Answer 2 · 2021-11-22T18:25:08.000Z

@jacobheun can you clarify-- are you asking:

Why not just change the id field in the protobuf to a uuid, instead of adding a new field? -OR-
Why specifically use uuid as opposed to just a larger address space int?

Answer 3 · 2021-11-22T18:58:33.000Z

More so, why are we unable to track things today with Request.id and how will adding Request.uuid make that easier?

Going forward, we'd like graphsync to simply share an id with higher levels of the stack. Data Transfer and/or Retrieval should be able to pass an id that graphsync uses

Why can't Request.id do this ^ today, and how will making it/adding a UUID change that?

Moreover, if an incoming Graphsync request has a UUID that matches say a previous data transfer push request, we can immediately match these two up and have them share state.

It would also unlock actually making a push mode in graphsync itself, since the id sent from another machine could be used. (this could remove the need for the data transfer libp2p protocol)

With my limited understanding of the system, it sounds like the biggest gap to doing these ^ things, is that Request.id is not unique enough across numerous peers and graphsync requests. Is that correct?

Answer 4 · 2021-11-22T21:31:28.000Z

@jacobheun yes, essentially a single int32 is not enough to insure uniqueness. The problem isn't simply uniqueness within a single node, but uniqueness across all nodes, and across restarts of the same node. For example, we currently assigned graphsync Request IDs via an incrementing value starting at 1. That gets reset if the node restarts. Over in go-data-transfer, ID is int64 based on current time, to avoid problems across restarts. But that gets you uniqueness only for a single node.

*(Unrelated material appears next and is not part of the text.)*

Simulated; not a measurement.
{"formula": "NbRh4Ga3", "space_group": "Pmma", "property": "Bader charges", "method": {"name": "r²SCAN, with Bader's analysis of the density", "program": "our DFT code", "known_error": "In our tests on over 100 crystals, our DFT code's and VASP's mean charges of an element differed by 0.01 e in the median, and by about 0.3 e at most, in perchlorates, where our DFT code's match a calculation with all the electrons."}, "notes": ["Sites are numbered by element in the order of the structure's list, and are given only where an element's atoms differ by 0.05 e or more.", "A Bader charge is not an oxidation state: in a salt it's usually smaller, and in an alloy it also counts how the atoms share the space.", "Our own script averages the atoms' charges, and gives any maximum of the density on a bond between two like atoms of a non-metal or metalloid to those atoms.", "Electrons between the atoms, as in an electride, count as an atom's unless the density has a maximum there."], "structure": {"cell": {"a": 8.816, "b": 5.803, "c": 4.458}, "sites": [["Nb", "2a", 0, 0, 0], ["Rh", "4h", 0, 0.2543, 0.5], ["Rh", "4k", 0.25, 0.2574, 0.0625], ["Ga", "2b", 0, 0.5, 0], ["Ga", "2e", 0.25, 0, 0.5489], ["Ga", "2f", 0.25, 0.5, 0.5533]], "relaxed_in": "r²SCAN", "starting_structure": "a calculated one from the Alexandria database"}, "values": {"mean_charges_e": {"Nb": 1.43, "Rh": -0.74, "Ga": 0.51}, "charges_of_unlike_sites_e": {"Ga1": 0.44, "Ga2": 0.48, "Ga3": 0.61}, "mean_basin_volumes_Å3": {"Nb": 12.3, "Rh": 16.7, "Ga": 11.7}}, "ground_state": {"method": "r²SCAN", "program": "our DFT code", "energy_above_hull_meV_per_atom": 44, "magnetic_order": "none"}, "run_times": {"this_property": ["Our DFT code, r²SCAN single point with Bader charges (16 atoms, 378 k-points): 25 s on 16 vCPUs (Intel Xeon)."]}}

UUID is the only thing that can do uniqueness with small likelyhood of collision across nodes. You can potentially get this uniqueness with other peer.ID + request ID as a single value (i.e. int64 based on time). But at that point we have a machine identifier + a time stamp, most of the building blocks of UUID, but in an extremely non-standard and unproven way. Not only that, but int64's are a mess in javascript. It feels like why should we reinvent something that has been well worked out.